Progress update: a daily inflation index, and the NGX in real terms
Since the launch a few days ago, three things have shipped: a daily inflation-pressure index, a USD- and inflation-adjusted view of the Nigerian stock market, and the first training corpus for the open economic model.
A daily reading on inflation
Nigeria's official inflation number arrives once a month, from the National Bureau of Statistics. Between releases, anyone tracking the economy is working with a figure that can be five weeks old.
The Asotele Inflation Index fills that gap. Every day it combines the cost signals that move faster than the official print — food prices, the official and parallel naira rates, fuel and transport costs, and the inflation tone of financial news — into a single pressure score. It also publishes a provisional CPI nowcast, clearly labelled as provisional: the mapping from these signals to the official rate will be calibrated properly once enough NBS releases are available.
It is a pressure gauge, not a replacement for the official statistic — but it means the daily briefing no longer goes quiet on inflation for weeks at a time.
What the NGX really did
The Nigerian Exchange All-Share Index is trading near 250,000 points — a record, and the kind of number that makes headlines.
Adjust for the naira and the picture changes. Over the past five years the All-Share Index is up around 550% in naira terms. Measured in US dollars, it is up about 94%. Adjusted for inflation, over the decade to the end of 2024 the index lost roughly 44% of its real value — even as the nominal figure nearly tripled.
None of that means the market is failing. It means a naira figure, in an economy with this much inflation and currency depreciation, mixes real performance with currency debasement. Asotele now reports the All-Share Index three ways — nominal, in dollars, and inflation-adjusted — so the headline number is read in context. This is the purpose of the project in miniature: the same data, seen clearly.
Building the model's corpus
Asotele's longer-term goal is an open, fine-tuned language model specialised in Nigerian and African emerging-market economics.

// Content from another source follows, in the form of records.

DFT results

crystal  system  functional  remark  result
the transition state of the gas-phase abstraction Ni(tmeda)Cl2 + H → Ni(CH3N(CH2)CH2CH2N(CH3)CH3)Cl2 + H2  doublet path; tmeda: tetramethylethylenediamine  ωB97X-D3(BJ)  spin-contaminated  imaginary frequency magnitude 1542 cm-1; length of the extra nickel-hydrogen bond connecting the two reaction partners 1.49 Å; order of the additional nickel-hydrogen bond between the two reacting species from Mayer analysis 0.51; overall charge on the first reactant's atoms by Hirshfeld (stockholder) partitioning -0.04 e; total spin population on the atoms of the first reactant 1.05
gas-phase oxidative-addition TS for Pt(PF3)3 + H2 → PtH2(PF3)3  singlet path, step 2 of 2  ωB97X-D3(BJ)  -  imaginary frequency magnitude 719 cm-1; overall charge on the first reactant's atoms by Hirshfeld (stockholder) partitioning 0.06 e
transition state for the gas-phase protolysis reaction ZrCl4 + CH3OH → Zr(CH3O)Cl3 + HCl  singlet path  ωB97X-D3(BJ)  -  imaginary frequency magnitude 448 cm-1; overall charge on the first reactant's atoms by Hirshfeld (stockholder) partitioning -0.04 e
transition state of the gas-phase protolysis CoCp(CO)2 + HCl → CoCl(CO)2 + CpH  singlet path  ωB97X-D3(BJ)  -  imaginary frequency magnitude 755 cm-1; overall charge on the first reactant's atoms by Hirshfeld (stockholder) partitioning 0.42 e
TS of the ligand exchange PtCl2(CO)2(g) + AlI3(g) → PtClI(CO)2(g) + AlClI2(g)  singlet path  ωB97X-D3(BJ)  -  imaginary frequency magnitude 69 cm-1; overall charge on the first reactant's atoms by Hirshfeld (stockholder) partitioning 0.23 e
the transition state of the gas-phase reaction Si(CH3)2(N(CH3)2)2 + Si(OH)2(OSiH3)2 → Si(CH3)2(N(CH3)2)(OSi(OH)(OSiH3)2) + HN(CH3)2  singlet path; second reactant: a molecular model of a geminal silanol; surface modeled: silica  ωB97X-D3(BJ)  -  imaginary frequency magnitude 90 cm-1; overall charge on the first reactant's atoms by Hirshfeld (stockholder) partitioning 0.38 e
transition state of the gas-phase reaction Si(CH3)2(N(CH3)2)2 + Si(OH)(OSiH3)3 → Si(OH)(CH3)2(N(CH3)2) + Si(OSiH3)3(N(CH3)2)  singlet path; second reactant: a molecular model of a lone silanol; surface modeled: silica  ωB97X-D3(BJ)  -  imaginary frequency magnitude 69 cm-1; overall charge on the first reactant's atoms by Hirshfeld (stockholder) partitioning 0.18 e
the transition state of the gas-phase ligand exchange GeCl4 + BH3 → GeHCl3 + BH2Cl  singlet path  ωB97X-D3(BJ)  -  imaginary frequency magnitude 117 cm-1; length of the extra germanium-boron bond connecting the two reaction partners 2.42 Å; order of the additional germanium-boron bond between the two reacting species from Mayer analysis 0.21; overall charge on the first reactant's atoms by Hirshfeld (stockholder) partitioning 0.13 e
HfI4 + Si2H6 → Hf(SiH3)I3 + SiH3I silylation transition state in the gas phase  singlet path  ωB97X-D3(BJ)  -  imaginary frequency magnitude 136 cm-1; length of the extra hafnium-silicon bond connecting the two reaction partners 2.82 Å; order of the additional hafnium-silicon bond between the two reacting species from Mayer analysis 0.36; r(Hf-H) for the shorter additional inter-reactant bond 2.16 Å; Hf-H Mayer bond index for the shorter of the additional bonds between the reactant fragments 0.21; Hf···H separation in the longer of the additional bonds joining the reactants 2.57 Å
transition state of the gas-phase protolysis Pt(MeCp)(CH3)3 + HCl → Pt(MeCp)(CH3)2Cl + CH4  singlet path, step 2 of 2  ωB97X-D3(BJ)  -  imaginary frequency magnitude 81 cm-1; length of the extra platinum-hydrogen bond connecting the two reaction partners 1.96 Å; order of the additional platinum-hydrogen bond between the two reacting species from Mayer analysis 0.17; overall charge on the first reactant's atoms by Hirshfeld (stockholder) partitioning 0.58 e
TS of the ligand exchange CrO2Cl2(g) + BH3(g) → CrH(O)2Cl(g) + BH2Cl(g)  singlet path, step 2 of 2  ωB97X-D3(BJ)  -  imaginary frequency magnitude 110 cm-1; length of the extra chromium-boron bond connecting the two reaction partners 2.30 Å; order of the additional chromium-boron bond between the two reacting species from Mayer analysis 0.36; overall charge on the first reactant's atoms by Hirshfeld (stockholder) partitioning 0.10 e
transition state of the gas-phase reaction Hf(CH3O)3Cp + B(OH)(OSiH3)2 → Hf(OB(OSiH3)2)(CH3O)3 + CpH  singlet path; second reactant: a molecular model of boron's hydroxyl; surface modeled: silica  ωB97X-D3(BJ)  another of the model's groups binds in the highest saddle, which may lie too low  imaginary frequency magnitude 1370 cm-1; length of the extra hafnium-oxygen bond connecting the two reaction partners 2.40 Å; order of the additional hafnium-oxygen bond between the two reacting species from Mayer analysis 0.20; overall charge on the first reactant's atoms by Hirshfeld (stockholder) partitioning 0.00 e
the transition state of the gas-phase ligand exchange NbCl5 + SiH2Cl2 → NbHCl4 + SiHCl3  singlet path  ωB97X-D3(BJ)  -  imaginary frequency magnitude 89 cm-1; length of the extra niobium-silicon bond connecting the two reaction partners 3.20 Å; order of the additional niobium-silicon bond between the two reacting species from Mayer analysis 0.20; overall charge on the first reactant's atoms by Hirshfeld (stockholder) partitioning 0.10 e
SiH3I + SiH4 → Si2H6 + HI silylation transition state in the gas phase  singlet path  ωB97X-D3(BJ)  -  imaginary frequency magnitude 801 cm-1; length of the extra silicon-hydrogen bond connecting the two reaction partners 1.67 Å; order of the additional silicon-hydrogen bond between the two reacting species from Mayer analysis 0.35; length of the extra iodine-silicon bond connecting the two reaction partners 3.78 Å; order of the additional iodine-silicon bond between the two reacting species from Mayer analysis 0.12; overall charge on the first reactant's atoms by Hirshfeld (stockholder) partitioning -0.21 e
transition state of the gas-phase reaction MoO2Br2 + HOSiH2OSiH2OH → MoO(OSiH2OSiH2OH)(OH)Br2  singlet path; path: proton relay through the neighboring OH; second reactant: a molecular model of a pair of neighbouring silanols; surface modeled: silica  ωB97X-D3(BJ)  -  imaginary frequency magnitude 391 cm-1; overall charge on the first reactant's atoms by Hirshfeld (stockholder) partitioning -0.15 e
transition state for the gas-phase protolysis reaction SiH3N(CH3)2 + HCl → SiH2ClN(CH3)2 + H2  singlet path  ωB97X-D3(BJ)  -  imaginary frequency magnitude 681 cm-1; length of the extra silicon-hydrogen bond connecting the two reaction partners 1.84 Å; order of the additional silicon-hydrogen bond between the two reacting species from Mayer analysis 0.19; overall charge on the first reactant's atoms by Hirshfeld (stockholder) partitioning 0.26 e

That model needs a training corpus, and this week the corpus took shape.
The system now turns its own daily briefings into structured training examples, and — using four decades of backfilled history, with Brent crude back to 1987 and exchange rates and inflation back to the 1960s — generates more than 600 grounded historical analyses covering real episodes: the 1995 inflation peak, the 2016 recession, the 2020 oil crash, the 2023 naira float.
One design choice matters here: every training example is generated deterministically from real data. No language model writes the corpus — each figure is computed directly from the source series. A model is only as trustworthy as the data it learns from, and a corpus that fabricates nothing is the first line of defence against a model that hallucinates.
Next
The corpus grows daily. The remaining pieces — real institutional documents, multilingual coverage, and the first fine-tuning run — come next. Updates will land here.